◆ **DIRECTIONS FOR THIS TASK**:
Exact reproduction required: the lines below from the line with "zirconium trialuminide (Al₃Zr)" to the line with "zirconium nitride (ZrN)", both ends included, and no others.

Collected data
╭──
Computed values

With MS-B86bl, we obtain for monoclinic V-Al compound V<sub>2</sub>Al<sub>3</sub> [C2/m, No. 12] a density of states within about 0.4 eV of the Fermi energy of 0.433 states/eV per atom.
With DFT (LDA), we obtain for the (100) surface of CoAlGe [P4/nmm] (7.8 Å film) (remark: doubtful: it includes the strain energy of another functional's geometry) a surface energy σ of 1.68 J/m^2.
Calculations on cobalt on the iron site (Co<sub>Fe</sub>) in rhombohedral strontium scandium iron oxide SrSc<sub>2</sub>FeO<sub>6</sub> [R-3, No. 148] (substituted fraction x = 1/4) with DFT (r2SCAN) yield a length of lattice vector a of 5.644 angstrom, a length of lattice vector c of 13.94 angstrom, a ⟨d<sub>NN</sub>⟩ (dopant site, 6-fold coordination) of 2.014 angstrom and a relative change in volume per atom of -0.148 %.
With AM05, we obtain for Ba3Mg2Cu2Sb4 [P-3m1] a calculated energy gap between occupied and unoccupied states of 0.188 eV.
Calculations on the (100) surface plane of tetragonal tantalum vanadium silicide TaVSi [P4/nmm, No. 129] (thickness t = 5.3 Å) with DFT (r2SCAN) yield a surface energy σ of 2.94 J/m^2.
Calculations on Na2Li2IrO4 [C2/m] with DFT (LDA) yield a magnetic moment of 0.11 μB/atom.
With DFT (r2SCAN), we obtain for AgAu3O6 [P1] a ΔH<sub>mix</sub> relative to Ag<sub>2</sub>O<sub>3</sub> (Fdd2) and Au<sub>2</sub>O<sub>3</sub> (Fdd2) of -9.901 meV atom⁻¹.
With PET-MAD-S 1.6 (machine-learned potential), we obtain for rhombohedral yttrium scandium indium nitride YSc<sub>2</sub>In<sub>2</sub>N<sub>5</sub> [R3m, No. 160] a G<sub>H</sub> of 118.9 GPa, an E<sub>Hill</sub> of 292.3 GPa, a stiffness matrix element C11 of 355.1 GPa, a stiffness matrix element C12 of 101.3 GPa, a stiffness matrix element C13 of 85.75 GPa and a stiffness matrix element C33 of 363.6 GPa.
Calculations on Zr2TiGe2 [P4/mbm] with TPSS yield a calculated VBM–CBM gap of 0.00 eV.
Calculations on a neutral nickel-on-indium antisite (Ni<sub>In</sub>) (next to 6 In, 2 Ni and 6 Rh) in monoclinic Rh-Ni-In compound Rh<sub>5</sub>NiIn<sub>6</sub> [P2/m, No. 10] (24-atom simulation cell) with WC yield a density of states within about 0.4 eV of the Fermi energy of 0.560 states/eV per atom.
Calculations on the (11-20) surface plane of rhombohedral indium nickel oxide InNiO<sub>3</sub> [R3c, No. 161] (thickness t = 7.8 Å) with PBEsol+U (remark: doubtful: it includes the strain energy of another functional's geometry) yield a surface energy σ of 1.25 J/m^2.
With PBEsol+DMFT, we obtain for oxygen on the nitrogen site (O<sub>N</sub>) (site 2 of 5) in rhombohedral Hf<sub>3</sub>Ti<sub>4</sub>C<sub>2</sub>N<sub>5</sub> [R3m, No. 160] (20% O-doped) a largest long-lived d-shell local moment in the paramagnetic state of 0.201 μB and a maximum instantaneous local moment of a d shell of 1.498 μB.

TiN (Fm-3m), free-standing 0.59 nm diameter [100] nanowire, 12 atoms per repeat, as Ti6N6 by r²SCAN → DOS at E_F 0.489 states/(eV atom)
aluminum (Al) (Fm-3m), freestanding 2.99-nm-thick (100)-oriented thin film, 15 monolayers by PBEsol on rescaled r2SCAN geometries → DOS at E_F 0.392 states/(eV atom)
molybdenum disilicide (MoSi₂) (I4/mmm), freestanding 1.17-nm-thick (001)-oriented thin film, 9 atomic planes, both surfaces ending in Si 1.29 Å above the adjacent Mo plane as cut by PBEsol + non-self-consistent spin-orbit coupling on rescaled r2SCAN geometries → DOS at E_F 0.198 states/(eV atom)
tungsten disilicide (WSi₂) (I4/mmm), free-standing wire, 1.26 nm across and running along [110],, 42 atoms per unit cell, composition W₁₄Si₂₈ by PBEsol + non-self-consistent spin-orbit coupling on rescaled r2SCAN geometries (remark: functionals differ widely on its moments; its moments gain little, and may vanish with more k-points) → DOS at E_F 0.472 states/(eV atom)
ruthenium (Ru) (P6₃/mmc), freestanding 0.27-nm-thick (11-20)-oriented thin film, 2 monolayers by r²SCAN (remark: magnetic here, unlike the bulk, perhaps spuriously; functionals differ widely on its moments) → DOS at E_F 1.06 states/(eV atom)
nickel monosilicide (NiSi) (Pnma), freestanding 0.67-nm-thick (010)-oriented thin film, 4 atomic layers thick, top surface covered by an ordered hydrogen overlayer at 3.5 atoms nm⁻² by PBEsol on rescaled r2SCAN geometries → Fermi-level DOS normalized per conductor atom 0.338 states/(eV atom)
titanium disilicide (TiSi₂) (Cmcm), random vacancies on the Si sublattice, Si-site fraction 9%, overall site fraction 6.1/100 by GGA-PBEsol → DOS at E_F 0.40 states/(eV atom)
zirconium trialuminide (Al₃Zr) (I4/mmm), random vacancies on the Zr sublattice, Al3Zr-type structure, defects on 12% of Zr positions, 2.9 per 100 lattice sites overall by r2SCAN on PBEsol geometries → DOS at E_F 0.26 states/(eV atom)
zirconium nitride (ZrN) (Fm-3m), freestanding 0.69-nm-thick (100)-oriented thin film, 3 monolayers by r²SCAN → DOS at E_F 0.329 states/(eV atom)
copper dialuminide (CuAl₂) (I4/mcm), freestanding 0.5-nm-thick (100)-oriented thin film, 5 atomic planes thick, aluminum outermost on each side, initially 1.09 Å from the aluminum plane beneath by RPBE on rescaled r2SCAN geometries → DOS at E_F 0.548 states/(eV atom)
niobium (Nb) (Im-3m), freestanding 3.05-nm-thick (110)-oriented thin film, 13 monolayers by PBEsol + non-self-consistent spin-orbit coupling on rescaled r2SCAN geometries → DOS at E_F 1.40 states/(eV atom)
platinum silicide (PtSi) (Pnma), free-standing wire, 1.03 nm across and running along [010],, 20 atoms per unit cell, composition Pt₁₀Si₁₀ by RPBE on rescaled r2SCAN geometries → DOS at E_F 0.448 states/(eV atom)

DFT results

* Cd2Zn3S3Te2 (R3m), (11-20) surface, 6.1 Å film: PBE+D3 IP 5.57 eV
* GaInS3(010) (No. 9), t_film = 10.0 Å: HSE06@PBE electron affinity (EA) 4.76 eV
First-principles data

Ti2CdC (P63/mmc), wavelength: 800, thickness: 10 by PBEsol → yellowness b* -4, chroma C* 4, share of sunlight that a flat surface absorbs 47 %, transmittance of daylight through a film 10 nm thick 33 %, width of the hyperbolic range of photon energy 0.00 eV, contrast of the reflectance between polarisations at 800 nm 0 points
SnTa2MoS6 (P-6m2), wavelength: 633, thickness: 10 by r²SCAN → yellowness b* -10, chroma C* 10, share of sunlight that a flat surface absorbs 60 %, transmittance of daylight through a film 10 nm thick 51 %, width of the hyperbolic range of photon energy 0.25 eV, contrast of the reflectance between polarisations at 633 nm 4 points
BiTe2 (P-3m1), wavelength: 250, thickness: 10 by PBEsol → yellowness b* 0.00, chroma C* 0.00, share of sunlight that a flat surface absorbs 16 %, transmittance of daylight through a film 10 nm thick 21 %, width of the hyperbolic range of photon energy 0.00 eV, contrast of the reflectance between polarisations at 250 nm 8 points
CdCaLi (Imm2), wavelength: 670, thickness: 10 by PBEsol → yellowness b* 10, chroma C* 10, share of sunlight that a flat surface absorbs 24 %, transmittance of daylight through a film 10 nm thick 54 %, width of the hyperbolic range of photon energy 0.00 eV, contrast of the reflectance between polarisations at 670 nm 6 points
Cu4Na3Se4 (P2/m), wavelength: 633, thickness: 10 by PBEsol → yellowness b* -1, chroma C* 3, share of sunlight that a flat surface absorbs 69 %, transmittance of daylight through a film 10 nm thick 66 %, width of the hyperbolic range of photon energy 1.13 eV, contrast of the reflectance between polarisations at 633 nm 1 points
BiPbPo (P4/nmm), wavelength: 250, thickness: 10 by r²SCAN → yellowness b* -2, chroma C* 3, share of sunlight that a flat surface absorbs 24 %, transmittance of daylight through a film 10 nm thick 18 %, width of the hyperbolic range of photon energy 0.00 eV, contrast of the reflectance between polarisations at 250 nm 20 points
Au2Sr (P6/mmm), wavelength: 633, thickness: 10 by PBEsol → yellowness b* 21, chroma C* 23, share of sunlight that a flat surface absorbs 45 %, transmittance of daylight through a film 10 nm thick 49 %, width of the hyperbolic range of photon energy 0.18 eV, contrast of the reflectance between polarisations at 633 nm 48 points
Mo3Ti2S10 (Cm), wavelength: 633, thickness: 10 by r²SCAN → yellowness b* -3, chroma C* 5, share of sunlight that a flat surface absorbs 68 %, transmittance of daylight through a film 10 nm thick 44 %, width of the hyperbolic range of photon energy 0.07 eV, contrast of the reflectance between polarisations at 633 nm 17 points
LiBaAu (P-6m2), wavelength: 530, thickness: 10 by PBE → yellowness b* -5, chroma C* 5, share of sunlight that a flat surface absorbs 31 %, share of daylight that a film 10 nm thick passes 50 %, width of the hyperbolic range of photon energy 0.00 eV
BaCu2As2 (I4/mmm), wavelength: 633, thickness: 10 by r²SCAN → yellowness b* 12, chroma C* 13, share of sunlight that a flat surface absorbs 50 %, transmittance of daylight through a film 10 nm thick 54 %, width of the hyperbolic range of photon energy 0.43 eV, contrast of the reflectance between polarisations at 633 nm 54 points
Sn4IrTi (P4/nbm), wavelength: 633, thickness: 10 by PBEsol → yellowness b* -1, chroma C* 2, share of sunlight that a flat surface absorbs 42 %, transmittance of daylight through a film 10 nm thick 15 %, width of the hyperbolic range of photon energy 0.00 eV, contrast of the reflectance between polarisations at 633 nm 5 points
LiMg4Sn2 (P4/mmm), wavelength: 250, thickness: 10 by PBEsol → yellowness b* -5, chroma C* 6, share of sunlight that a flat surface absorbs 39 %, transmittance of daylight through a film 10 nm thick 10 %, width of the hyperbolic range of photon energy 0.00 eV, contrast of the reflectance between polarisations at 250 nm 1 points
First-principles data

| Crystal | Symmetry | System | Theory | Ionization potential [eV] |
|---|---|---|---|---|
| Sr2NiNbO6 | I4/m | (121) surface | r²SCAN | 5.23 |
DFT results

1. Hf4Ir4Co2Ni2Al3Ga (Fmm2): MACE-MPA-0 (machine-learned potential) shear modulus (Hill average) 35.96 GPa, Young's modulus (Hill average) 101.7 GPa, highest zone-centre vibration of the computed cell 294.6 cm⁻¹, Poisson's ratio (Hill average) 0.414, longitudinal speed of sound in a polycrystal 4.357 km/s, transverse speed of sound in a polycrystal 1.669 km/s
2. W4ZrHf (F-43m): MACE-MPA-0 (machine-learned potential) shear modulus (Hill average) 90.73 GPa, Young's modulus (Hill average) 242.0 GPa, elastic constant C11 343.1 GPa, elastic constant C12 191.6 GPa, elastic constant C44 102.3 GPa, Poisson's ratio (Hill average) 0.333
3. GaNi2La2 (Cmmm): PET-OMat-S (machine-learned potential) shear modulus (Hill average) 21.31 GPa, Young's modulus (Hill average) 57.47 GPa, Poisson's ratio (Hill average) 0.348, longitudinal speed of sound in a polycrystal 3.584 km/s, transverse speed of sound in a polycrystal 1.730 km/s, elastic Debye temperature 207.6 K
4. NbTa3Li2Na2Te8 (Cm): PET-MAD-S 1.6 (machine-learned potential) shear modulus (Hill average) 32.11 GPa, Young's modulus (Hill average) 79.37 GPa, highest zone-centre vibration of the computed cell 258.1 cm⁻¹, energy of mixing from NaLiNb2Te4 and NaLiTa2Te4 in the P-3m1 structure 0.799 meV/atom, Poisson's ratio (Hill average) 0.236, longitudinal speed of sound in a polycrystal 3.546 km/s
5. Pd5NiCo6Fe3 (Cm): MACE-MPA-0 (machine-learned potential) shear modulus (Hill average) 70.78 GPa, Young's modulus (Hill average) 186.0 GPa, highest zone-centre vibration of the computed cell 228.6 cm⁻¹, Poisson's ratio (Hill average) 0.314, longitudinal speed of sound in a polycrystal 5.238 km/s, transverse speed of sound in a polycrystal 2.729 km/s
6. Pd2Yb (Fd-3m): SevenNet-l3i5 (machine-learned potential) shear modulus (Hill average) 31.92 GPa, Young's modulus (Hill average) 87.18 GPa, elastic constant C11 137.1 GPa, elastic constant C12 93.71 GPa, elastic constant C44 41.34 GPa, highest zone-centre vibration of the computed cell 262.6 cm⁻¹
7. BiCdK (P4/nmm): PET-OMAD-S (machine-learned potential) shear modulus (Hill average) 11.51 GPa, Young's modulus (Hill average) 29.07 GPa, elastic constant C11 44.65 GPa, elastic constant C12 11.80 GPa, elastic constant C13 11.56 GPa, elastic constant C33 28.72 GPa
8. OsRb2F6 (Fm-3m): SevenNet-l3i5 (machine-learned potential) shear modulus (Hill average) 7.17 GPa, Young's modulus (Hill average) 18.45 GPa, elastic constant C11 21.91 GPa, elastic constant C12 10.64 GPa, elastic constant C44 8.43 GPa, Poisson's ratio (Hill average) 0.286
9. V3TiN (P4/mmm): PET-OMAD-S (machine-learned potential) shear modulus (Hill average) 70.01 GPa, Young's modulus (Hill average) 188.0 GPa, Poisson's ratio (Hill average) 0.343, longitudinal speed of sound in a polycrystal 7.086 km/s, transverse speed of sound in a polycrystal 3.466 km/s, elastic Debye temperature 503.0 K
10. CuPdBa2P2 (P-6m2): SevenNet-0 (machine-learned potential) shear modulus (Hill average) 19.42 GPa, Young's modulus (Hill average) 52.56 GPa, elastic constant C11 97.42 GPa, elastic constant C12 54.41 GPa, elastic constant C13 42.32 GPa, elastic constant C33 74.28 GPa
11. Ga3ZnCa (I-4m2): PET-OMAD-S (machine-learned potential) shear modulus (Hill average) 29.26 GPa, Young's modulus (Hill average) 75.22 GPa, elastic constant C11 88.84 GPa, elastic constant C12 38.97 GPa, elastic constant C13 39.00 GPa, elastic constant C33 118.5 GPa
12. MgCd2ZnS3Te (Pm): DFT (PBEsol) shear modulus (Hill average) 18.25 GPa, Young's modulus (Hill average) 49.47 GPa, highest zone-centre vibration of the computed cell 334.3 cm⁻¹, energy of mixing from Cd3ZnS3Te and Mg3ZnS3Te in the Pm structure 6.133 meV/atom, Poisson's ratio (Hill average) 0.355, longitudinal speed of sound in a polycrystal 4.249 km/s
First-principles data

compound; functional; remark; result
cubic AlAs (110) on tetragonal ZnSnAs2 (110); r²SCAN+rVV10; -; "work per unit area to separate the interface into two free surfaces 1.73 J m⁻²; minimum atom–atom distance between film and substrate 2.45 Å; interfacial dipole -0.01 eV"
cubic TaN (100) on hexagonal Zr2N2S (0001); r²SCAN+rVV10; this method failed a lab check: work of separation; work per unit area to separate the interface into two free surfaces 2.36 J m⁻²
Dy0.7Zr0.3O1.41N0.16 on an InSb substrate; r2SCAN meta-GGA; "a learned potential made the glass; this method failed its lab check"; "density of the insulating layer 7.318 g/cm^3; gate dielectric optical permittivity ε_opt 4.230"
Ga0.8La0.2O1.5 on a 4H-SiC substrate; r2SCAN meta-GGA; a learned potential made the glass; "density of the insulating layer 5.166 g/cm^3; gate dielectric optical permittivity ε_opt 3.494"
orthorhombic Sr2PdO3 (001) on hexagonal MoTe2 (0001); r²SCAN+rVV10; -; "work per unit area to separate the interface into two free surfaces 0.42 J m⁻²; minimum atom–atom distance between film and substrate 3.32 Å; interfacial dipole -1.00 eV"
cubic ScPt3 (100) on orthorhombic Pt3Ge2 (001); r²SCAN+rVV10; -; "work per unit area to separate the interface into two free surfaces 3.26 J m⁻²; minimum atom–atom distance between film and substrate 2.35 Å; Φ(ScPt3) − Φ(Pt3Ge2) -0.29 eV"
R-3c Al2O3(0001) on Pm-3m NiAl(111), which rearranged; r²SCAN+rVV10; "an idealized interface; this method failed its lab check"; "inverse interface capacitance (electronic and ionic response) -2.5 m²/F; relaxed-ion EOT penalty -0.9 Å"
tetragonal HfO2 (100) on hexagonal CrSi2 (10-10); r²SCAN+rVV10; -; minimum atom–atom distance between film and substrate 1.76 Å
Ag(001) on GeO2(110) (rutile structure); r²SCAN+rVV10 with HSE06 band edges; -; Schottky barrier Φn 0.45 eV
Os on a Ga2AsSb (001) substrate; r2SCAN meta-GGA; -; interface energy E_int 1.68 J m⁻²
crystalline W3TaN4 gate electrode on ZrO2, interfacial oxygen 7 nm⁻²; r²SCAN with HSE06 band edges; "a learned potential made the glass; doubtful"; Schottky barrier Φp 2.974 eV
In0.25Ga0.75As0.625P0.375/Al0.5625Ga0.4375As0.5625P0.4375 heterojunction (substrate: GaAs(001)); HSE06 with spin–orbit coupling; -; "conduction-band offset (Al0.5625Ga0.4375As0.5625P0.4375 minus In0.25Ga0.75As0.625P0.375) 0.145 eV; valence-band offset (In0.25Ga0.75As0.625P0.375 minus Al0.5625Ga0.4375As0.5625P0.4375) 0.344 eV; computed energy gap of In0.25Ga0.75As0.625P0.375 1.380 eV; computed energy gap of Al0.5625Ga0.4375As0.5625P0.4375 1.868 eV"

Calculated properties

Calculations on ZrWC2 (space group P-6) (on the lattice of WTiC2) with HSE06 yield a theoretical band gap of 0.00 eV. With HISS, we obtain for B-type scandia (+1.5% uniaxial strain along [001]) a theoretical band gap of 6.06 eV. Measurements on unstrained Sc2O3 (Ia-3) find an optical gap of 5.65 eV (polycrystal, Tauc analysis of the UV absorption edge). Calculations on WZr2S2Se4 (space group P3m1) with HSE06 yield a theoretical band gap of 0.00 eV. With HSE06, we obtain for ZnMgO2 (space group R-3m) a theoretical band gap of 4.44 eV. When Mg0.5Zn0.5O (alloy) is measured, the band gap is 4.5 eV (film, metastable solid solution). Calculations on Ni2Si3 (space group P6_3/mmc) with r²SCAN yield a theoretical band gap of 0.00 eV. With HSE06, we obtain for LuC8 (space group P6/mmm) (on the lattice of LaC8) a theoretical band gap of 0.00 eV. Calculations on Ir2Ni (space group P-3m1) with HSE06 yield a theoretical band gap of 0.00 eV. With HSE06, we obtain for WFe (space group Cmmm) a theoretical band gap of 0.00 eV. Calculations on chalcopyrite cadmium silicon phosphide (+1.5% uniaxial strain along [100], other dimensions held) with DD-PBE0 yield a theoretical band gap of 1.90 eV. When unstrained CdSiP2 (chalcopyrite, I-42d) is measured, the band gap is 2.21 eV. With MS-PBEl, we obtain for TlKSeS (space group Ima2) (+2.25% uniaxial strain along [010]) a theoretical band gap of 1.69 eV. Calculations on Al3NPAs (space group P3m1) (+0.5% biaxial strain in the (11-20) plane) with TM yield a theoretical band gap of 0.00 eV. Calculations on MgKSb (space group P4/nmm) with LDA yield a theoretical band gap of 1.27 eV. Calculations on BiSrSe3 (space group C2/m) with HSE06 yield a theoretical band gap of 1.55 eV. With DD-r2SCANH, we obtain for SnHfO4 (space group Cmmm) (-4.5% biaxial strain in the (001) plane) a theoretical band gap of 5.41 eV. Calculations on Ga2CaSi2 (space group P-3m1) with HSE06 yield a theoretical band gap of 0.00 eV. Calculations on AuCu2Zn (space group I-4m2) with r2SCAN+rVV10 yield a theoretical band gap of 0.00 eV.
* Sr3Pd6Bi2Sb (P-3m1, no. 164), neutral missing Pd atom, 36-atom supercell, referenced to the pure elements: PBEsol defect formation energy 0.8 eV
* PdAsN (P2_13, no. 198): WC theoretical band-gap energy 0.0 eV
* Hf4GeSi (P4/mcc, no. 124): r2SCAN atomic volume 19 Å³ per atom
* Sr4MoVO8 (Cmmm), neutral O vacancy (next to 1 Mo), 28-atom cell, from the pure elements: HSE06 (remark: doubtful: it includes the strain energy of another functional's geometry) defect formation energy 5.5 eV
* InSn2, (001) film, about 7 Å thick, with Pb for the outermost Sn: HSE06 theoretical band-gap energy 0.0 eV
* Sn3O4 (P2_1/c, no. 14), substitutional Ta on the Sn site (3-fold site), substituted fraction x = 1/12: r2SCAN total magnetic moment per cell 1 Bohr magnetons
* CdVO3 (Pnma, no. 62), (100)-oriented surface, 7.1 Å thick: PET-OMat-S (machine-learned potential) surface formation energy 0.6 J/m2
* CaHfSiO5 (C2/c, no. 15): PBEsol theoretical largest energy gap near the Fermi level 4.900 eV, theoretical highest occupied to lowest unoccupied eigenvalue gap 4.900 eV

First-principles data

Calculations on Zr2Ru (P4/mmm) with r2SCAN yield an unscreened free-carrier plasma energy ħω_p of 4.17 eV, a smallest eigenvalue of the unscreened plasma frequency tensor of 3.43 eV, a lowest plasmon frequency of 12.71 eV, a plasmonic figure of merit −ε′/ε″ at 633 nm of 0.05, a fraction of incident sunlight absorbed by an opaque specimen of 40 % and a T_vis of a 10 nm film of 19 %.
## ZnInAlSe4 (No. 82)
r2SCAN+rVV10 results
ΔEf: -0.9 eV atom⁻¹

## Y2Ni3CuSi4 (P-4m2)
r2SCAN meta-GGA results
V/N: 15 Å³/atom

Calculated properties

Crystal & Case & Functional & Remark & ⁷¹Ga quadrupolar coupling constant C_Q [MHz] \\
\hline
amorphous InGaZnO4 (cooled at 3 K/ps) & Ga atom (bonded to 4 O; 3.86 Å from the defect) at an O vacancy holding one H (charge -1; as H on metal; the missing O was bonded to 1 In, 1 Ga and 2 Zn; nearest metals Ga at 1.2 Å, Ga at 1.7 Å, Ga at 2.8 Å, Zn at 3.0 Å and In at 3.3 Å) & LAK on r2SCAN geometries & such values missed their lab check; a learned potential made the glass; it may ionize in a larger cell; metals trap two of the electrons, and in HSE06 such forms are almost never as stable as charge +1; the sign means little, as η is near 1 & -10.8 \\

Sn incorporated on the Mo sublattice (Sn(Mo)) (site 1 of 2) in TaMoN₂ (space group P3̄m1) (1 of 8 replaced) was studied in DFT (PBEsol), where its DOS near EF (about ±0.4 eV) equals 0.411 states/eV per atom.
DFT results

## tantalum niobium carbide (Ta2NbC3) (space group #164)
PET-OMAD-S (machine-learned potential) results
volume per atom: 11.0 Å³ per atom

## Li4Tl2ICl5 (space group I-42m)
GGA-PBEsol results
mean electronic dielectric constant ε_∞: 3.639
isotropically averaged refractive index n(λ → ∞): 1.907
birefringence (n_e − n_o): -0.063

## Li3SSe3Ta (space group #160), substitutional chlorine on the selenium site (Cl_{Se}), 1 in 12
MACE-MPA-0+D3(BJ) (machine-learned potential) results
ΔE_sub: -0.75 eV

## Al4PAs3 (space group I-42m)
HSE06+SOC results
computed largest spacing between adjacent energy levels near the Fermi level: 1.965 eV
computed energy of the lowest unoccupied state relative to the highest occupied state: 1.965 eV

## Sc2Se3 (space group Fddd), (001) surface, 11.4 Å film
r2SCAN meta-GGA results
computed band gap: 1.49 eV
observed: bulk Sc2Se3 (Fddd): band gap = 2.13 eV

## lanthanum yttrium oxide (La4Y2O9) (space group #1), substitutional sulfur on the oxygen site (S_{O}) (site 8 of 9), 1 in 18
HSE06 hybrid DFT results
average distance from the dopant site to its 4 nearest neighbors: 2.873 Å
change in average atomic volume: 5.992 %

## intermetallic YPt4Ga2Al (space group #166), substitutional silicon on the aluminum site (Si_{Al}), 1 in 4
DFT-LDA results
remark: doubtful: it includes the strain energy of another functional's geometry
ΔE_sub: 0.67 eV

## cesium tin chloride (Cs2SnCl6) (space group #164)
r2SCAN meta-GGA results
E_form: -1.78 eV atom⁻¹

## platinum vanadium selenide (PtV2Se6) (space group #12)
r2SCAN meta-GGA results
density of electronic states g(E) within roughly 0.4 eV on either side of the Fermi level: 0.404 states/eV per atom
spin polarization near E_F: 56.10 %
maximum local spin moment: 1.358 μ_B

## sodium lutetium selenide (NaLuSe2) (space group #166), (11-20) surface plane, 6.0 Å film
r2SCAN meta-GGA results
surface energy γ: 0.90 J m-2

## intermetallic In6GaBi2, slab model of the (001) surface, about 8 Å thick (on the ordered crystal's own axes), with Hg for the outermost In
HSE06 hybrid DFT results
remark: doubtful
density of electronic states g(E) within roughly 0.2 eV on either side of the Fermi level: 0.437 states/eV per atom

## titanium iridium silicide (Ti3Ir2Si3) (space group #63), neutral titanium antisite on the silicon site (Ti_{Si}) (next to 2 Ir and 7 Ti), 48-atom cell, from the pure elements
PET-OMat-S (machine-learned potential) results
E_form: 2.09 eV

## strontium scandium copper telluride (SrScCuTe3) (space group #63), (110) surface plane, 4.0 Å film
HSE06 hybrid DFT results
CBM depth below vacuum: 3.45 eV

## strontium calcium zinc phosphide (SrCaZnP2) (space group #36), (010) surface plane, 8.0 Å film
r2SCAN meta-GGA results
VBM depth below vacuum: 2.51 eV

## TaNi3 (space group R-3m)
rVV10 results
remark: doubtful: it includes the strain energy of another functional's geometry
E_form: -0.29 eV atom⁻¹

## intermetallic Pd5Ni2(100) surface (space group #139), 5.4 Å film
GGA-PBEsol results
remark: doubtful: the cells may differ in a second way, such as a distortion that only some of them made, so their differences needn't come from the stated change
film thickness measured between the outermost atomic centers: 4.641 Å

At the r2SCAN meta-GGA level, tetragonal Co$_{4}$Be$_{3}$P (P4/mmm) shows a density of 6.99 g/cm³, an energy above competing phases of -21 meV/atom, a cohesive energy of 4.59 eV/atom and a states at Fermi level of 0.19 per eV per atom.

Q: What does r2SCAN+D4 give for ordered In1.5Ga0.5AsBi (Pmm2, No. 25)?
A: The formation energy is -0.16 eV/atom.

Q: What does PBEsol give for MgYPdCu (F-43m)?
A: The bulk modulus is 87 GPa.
╰──
◆ **REPLY TO THE EXERCISE**:
zirconium trialuminide (Al₃Zr) (I4/mmm), random vacancies on the Zr sublattice, Al3Zr-type structure, defects on 12% of Zr positions, 2.9 per 100 lattice sites overall by r2SCAN on PBEsol geometries → DOS at E_F 0.26 states/(eV atom)
zirconium nitride (ZrN) (Fm-3m), freestanding 0.69-nm-thick (100)-oriented thin film, 3 monolayers by r²SCAN → DOS at E_F 0.329 states/(eV atom)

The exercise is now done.